If you are like me, it is the time of the year when I could easily become a vegetarian, even if I have trouble spelling it. Why, I almost feel giddy of not having red meat in my daily diet, especially with today's prices. Did you ever notice they tell us there is shortage of red meat because of the drought in the west? Looking at the meat counter, it looks to me what we are experiencing is a shortage of inexpensive meats, not a lack of them.

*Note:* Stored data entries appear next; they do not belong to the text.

compound & system & functional & remark & thermochemical onset at 0 K [eV] \\
\hline
process GaH₂I(g) + e⁻ → GaH₂(g) + I⁺(g) + 2e⁻ & - & ωB97M-V//ωB97X-D3(BJ) & not checked against measurements & 13.52 \\
gas-phase dissociative electron attachment e⁻ + NEt → C2H5⁻ + N & parent molecule: ethylnitrene & B2GP-PLYP-D3(BJ)//ωB97X-D3(BJ) & not checked against measurements & 3.37 \\
gas-phase dissociative ionization e⁻ + GaMe2(OSiMe3) → GaMe2⁺ + OSiMe3 + 2 e⁻ & - & r2SCAN-D4//ωB97X-D3(BJ) & not checked against measurements & 10.65 \\
gas-phase dissociative electron attachment e⁻ + SiMe(NEt2) → SiMe + NEt2⁻ & - & PBE0-D3(BJ)//ωB97X-D3(BJ) & not checked against measurements & 3.24 \\
gas-phase dissociative ionization e⁻ + SnF4(NHMe2) → SnF3(NHMe2)⁺ + F + 2 e⁻ & - & PBE0-D3(BJ)//ωB97X-D3(BJ) & not checked against measurements & 12.00 \\
TaF₃⁺ formation from gas-phase TaOF₃ (e⁻ + TaOF₃ → TaF₃⁺ + O + 2e⁻) & - & ωB97M-V//ωB97X-D3(BJ) & not checked against measurements & 16.06 \\
electron-impact ion-pair formation from gas-phase NiF₃ giving NiF₂⁺ and F⁻ & - & ωB97M-V//ωB97X-D3(BJ) & not checked against measurements & 10.74 \\
gas-phase negative ion formation via e⁻ + Ta(CF₃)F₄ → Ta(CF₃)F₃⁻ + F & - & r2SCAN-D4//ωB97X-D3(BJ) & not checked against measurements & 4.44 \\
gas-phase dissociative ionization e⁻ + In(Me-amd) → In + Me-amd⁺ (rearranged) + 2 e⁻ & Me-amd: N,N'-dimethylacetamidinato & B2GP-PLYP-D3(BJ)//ωB97X-D3(BJ) & not checked against measurements & 11.51 \\
process CHBrI₂(g) + e⁻ → CBrI₂(g) + H⁺(g) + 2e⁻ & - & r2SCAN-D4//ωB97X-D3(BJ) & - & 17.26 \\
process BiCl₃(g) + e⁻ → BiCl₂(g) + Cl⁺(g) + 2e⁻ & - & r2SCAN-D4//ωB97X-D3(BJ) & not checked against measurements & 16.16 \\
electron-impact ion-pair formation from gas-phase IrCl₃ giving IrCl₂⁺ and Cl⁻ & - & PBE0-D3(BJ)//ωB97X-D3(BJ) & not checked against measurements & 8.82 \\
the gas-phase dissociative electron attachment e⁻ + Hf(NMe2)(OH)3 → Hf(NMe2)(OH)2 + OH⁻ & - & ωB97M-V//ωB97X-D3(BJ) & not checked against measurements & 3.95 \\
the gas-phase dissociative electron attachment e⁻ + TeCl(SH) → Te(SH) + Cl⁻ & - & PBE0-D3(BJ)//ωB97X-D3(BJ) & not checked against measurements & -0.91 \\
gas-phase negative ion formation via e⁻ + SrH₂ → SrH⁻ + H & - & B2GP-PLYP-D3(BJ)//ωB97X-D3(BJ) & not checked against measurements & 1.47 \\
the gas-phase dissociative electron attachment e⁻ + SiH2(SMe) → SiH2⁻ + SMe & - & B2GP-PLYP-D3(BJ)//ωB97X-D3(BJ) & not checked against measurements & 1.74 \\
gas-phase EI fragmentation CH₂=CF + e⁻ → [C₂HF]⁺ + H + 2e⁻ & parent molecule: 1-fluorovinyl radical & CCSD(T)//ωB97X-D3(BJ) & not checked against measurements & 13.34 \\
gas-phase dissociative ionization e⁻ + TaCl4(NHMe) → TaCl4 + NHMe⁺ (rearranged) + 2 e⁻ & - & PBE0-D3(BJ)//ωB97X-D3(BJ) & not checked against measurements & 9.46 \\
the gas-phase ion-pair formation e⁻ + n-C3F7OCF=CF2 → CF2OCFCF2⁺ + C2F5⁻ + e⁻ & parent molecule: perfluoro(propyl vinyl ether) & ωB97M-V//ωB97X-D3(BJ) & not checked against measurements & 9.92 \\
gas-phase ion-pair formation e⁻ + Te(NMe2)(OH) → Te(OH)⁻ + NMe2⁺ + e⁻ & - & PBE0-D3(BJ)//ωB97X-D3(BJ) & not checked against measurements; a ground state's spin is unsure; the ion is taken intact, though it has a lower isomer & 8.84 \\
gas-phase dissociative electron attachment e⁻ + GeH2Ph → GeHPh + H⁻ & - & B2GP-PLYP-D3(BJ)//ωB97X-D3(BJ) & not checked against measurements & 1.70 \\
gas-phase dissociative ionization e⁻ + HfPhCl3 → HfCl3 + Ph⁺ + 2 e⁻ & - & r2SCAN-D4//ωB97X-D3(BJ) & not checked against measurements & 11.87 \\
the gas-phase dissociative ionization e⁻ + GeCl3(NCO) → GeCl2(NCO) + Cl⁺ + 2 e⁻ & - & r2SCAN-D4//ωB97X-D3(BJ) & not checked against measurements & 16.77 \\
gas-phase dissociative electron attachment e⁻ + AlMeBr2 → AlBr2⁻ + CH3 & - & ωB97M-V//ωB97X-D3(BJ) & not checked against measurements & 1.00 \\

Calculated properties

Within RPBE//r2SCAN+rVV10, a full inhibitor layer of hexamethyldisilazane (bound by SiMe3(NHSiMe3) → Si2C6H18N* + ½ H2) on bare copper(111) (1.48 nm² cell, 2.7 molecules per nm²) (remark: r2SCAN+rVV10 missed its lab check on layers' densities and losses; the full layer is unfavourable at 200 °C and 100 Pa; this layer may not form) is found to have a mean energy of reaction per molecule of 1.87 eV and a ΔE for re-adding the most weakly bound molecule to the layer of 1.76 eV.

A full inhibitor layer of aniline (bound by aniline + NH2* → C6H6N* + NH3) on monoclinic HfO<sub>2</sub>(001) (aminated, bridging NH<sub>2</sub>: 3.8 nm⁻², bridging OH: 3.8 nm⁻²) (1.06 nm² cell, 3.8 molecules per nm²) was studied in optB88-vdW//r2SCAN+rVV10 (remark: r2SCAN+rVV10 missed its lab check on layers' densities and losses; the slab has a lower form), where its mean energy of reaction per molecule equals -0.23 eV and its ΔE for re-adding the most weakly bound molecule to the layer equals -0.39 eV.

{"formula": "PbSr₂Ge₂", "sg": "Cmmm, orthorhombic", "xc": "r²SCAN", "states at Fermi level with spin-orbit coupling [per eV per atom]": 0.32}
{"formula": "In₃AuPt₁₂", "sg": "P4/mmm, tetragonal", "xc": "r²SCAN", "states at Fermi level with spin-orbit coupling [per eV per atom]": 0.81}
{"formula": "PbPdNa₂", "sg": "C2/m, monoclinic", "xc": "r²SCAN", "states at Fermi level with spin-orbit coupling [per eV per atom]": 0.44}
{"formula": "CoIr2", "sg": "Cm", "xc": "r²SCAN", "states at Fermi level with spin-orbit coupling [per eV per atom]": 0.85, "cohesive energy with spin-orbit coupling [eV/atom]": 5.79}
{"formula": "Mn₂₃Th₆", "sg": "Fm3̄m, cubic", "xc": "r²SCAN", "states at Fermi level with spin-orbit coupling [per eV per atom]": 0.57}
{"formula": "InAu₄Sc₃", "sg": "P4/mmm, tetragonal", "xc": "r²SCAN", "states at Fermi level with spin-orbit coupling [per eV per atom]": 0.50}
{"formula": "W3Co20B6", "sg": "Fm-3m", "xc": "r²SCAN", "states at Fermi level with spin-orbit coupling [per eV per atom]": 0.78, "cohesive energy with spin-orbit coupling [eV/atom]": 5.37}
{"formula": "Bi₂In₈Rh", "sg": "Cm, monoclinic", "xc": "r²SCAN", "states at Fermi level with spin-orbit coupling [per eV per atom]": 0.45}
{"formula": "Pa₄Ce₆O₁₉", "sg": "Cm, monoclinic", "xc": "r²SCAN", "states at Fermi level with spin-orbit coupling [per eV per atom]": 0.70}
{"formula": "In₆PtCa₂", "sg": "P3̄m1, trigonal", "xc": "r²SCAN", "states at Fermi level with spin-orbit coupling [per eV per atom]": 0.43}
{"formula": "SnZr₂Th", "sg": "Cmcm, orthorhombic", "xc": "r²SCAN", "states at Fermi level with spin-orbit coupling [per eV per atom]": 0.68}
{"formula": "TlPd₄Sb₂As", "sg": "Imm2, orthorhombic", "xc": "r²SCAN", "states at Fermi level with spin-orbit coupling [per eV per atom]": 0.39}
{"formula": "PdLa₂Te", "sg": "Cmcm, orthorhombic", "xc": "r²SCAN+rVV10", "states at Fermi level with spin-orbit coupling [per eV per atom]": 0.67}
{"formula": "SnRaNa₂", "sg": "Pmmn, orthorhombic", "xc": "r²SCAN", "states at Fermi level with spin-orbit coupling [per eV per atom]": 0.03}
{"formula": "SnAl₂AgBa", "sg": "I4mm, tetragonal", "xc": "r²SCAN", "states at Fermi level with spin-orbit coupling [per eV per atom]": 0.29}
{"formula": "BiSn₂In", "sg": "Pmmn, orthorhombic", "xc": "r²SCAN+rVV10", "states at Fermi level with spin-orbit coupling [per eV per atom]": 0.45}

Calculations on Ta$_3$Nb$_3$As$_3$SbP$_2$ in C2, No. 5 with HSE06 yield an enthalpy of mixing ΔH$_{mix}$ from the Imm2 end members TaNbAsP and TaNbAsSb of 44.95 meV per atom.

single Pd adatom on α-cristobalite SiO2(101) with 4.9 single silanols per nm², no chemical reaction with the support | PBEsol (remark: the same calculation in r2SCAN+rVV10 missed its lab check) | adsorption energy relative to the isolated gas-phase atom (positive = exothermic): 1.60 eV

Many of us have a garden at this time of year to grow our favorite vegetables. It is somewhat of an accomplishment that we can plant a small tomato plant, nurture it and watch it flower. Then as the bloom fades we see a small tomato the size of a pea beginning to take shape. Over the next few weeks we watch as it grows into a lush red vine ripened tomato. That ripening process in the summer sun is just like store sold tomatoes we see in the advertisement section of the paper. The exception, the one you grew meets the advertised hype of being good tasting and juicy.
I enjoy each summer going into the garden to pick a tomato that Mary and I grew. I feel its warmth in my hand from the rays of the sun. It does not matter that those warming rays traveled millions of miles to touch this single tomato and bring it to full ripeness. For some reason I enjoy a warm tomato right from the plant. I make a point each summer of repeating this personal ceremony between the rows of green beans and summer squash. It's kind of my right of passage into the passing of the summer days.
As I drive around our community, I see neat rows of tomato stakes along with beans and small rows of corn in backyards. Most of the gardens grow only enough for a few meals during the warm months. But, we have the satisfaction of knowing we grew the fresh food we place on the family dinner table.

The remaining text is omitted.